• **TRY IT**
In the data below, the answer is the run of lines from the line containing "r2SCAN | 26 |" through the line containing "SCAN+rVV10 | 44 |", both included; print it exactly and nothing else.

*** Opening of RAW DATA ***

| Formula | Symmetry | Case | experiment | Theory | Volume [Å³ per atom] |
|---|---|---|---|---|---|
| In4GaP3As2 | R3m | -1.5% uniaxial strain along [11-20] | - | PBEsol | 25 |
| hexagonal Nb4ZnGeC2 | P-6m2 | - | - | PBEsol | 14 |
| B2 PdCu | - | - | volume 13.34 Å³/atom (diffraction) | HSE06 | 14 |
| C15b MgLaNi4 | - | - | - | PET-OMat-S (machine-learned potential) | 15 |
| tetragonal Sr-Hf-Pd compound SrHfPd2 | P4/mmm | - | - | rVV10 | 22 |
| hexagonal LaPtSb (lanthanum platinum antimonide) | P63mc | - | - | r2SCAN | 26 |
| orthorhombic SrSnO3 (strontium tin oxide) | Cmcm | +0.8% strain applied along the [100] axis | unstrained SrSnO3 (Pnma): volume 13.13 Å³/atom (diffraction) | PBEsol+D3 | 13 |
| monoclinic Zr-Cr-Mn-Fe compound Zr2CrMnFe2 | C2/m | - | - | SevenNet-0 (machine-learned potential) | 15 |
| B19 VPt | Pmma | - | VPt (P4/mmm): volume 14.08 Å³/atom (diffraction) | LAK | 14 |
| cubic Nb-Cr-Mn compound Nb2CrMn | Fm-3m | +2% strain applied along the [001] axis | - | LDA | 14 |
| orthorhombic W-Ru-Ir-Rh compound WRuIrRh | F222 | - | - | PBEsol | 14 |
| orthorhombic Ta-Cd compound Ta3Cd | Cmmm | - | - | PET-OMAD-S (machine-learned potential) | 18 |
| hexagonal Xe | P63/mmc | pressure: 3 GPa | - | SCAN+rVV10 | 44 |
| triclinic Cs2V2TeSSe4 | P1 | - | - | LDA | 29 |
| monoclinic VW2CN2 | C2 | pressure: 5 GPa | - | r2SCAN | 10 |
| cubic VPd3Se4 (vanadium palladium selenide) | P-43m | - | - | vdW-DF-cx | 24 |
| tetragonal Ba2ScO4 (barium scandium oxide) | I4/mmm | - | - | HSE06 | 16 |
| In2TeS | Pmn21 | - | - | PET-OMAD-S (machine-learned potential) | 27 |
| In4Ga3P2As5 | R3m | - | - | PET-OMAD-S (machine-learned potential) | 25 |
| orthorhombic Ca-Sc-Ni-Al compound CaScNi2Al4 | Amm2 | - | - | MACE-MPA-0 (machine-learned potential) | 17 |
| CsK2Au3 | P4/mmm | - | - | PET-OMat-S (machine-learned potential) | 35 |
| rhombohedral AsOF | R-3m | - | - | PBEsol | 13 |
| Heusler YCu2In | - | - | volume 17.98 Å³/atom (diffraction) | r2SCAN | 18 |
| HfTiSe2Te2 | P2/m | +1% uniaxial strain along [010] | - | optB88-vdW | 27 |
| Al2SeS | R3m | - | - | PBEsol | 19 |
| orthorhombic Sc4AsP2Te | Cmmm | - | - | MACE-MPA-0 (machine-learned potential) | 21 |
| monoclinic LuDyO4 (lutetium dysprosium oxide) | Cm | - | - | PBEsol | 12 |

*** Close of RAW DATA ***

• **TASK RESPONSE**
| hexagonal LaPtSb (lanthanum platinum antimonide) | P63mc | - | - | r2SCAN | 26 |
| orthorhombic SrSnO3 (strontium tin oxide) | Cmcm | +0.8% strain applied along the [100] axis | unstrained SrSnO3 (Pnma): volume 13.13 Å³/atom (diffraction) | PBEsol+D3 | 13 |
| monoclinic Zr-Cr-Mn-Fe compound Zr2CrMnFe2 | C2/m | - | - | SevenNet-0 (machine-learned potential) | 15 |
| B19 VPt | Pmma | - | VPt (P4/mmm): volume 14.08 Å³/atom (diffraction) | LAK | 14 |
| cubic Nb-Cr-Mn compound Nb2CrMn | Fm-3m | +2% strain applied along the [001] axis | - | LDA | 14 |
| orthorhombic W-Ru-Ir-Rh compound WRuIrRh | F222 | - | - | PBEsol | 14 |
| orthorhombic Ta-Cd compound Ta3Cd | Cmmm | - | - | PET-OMAD-S (machine-learned potential) | 18 |
| hexagonal Xe | P63/mmc | pressure: 3 GPa | - | SCAN+rVV10 | 44 |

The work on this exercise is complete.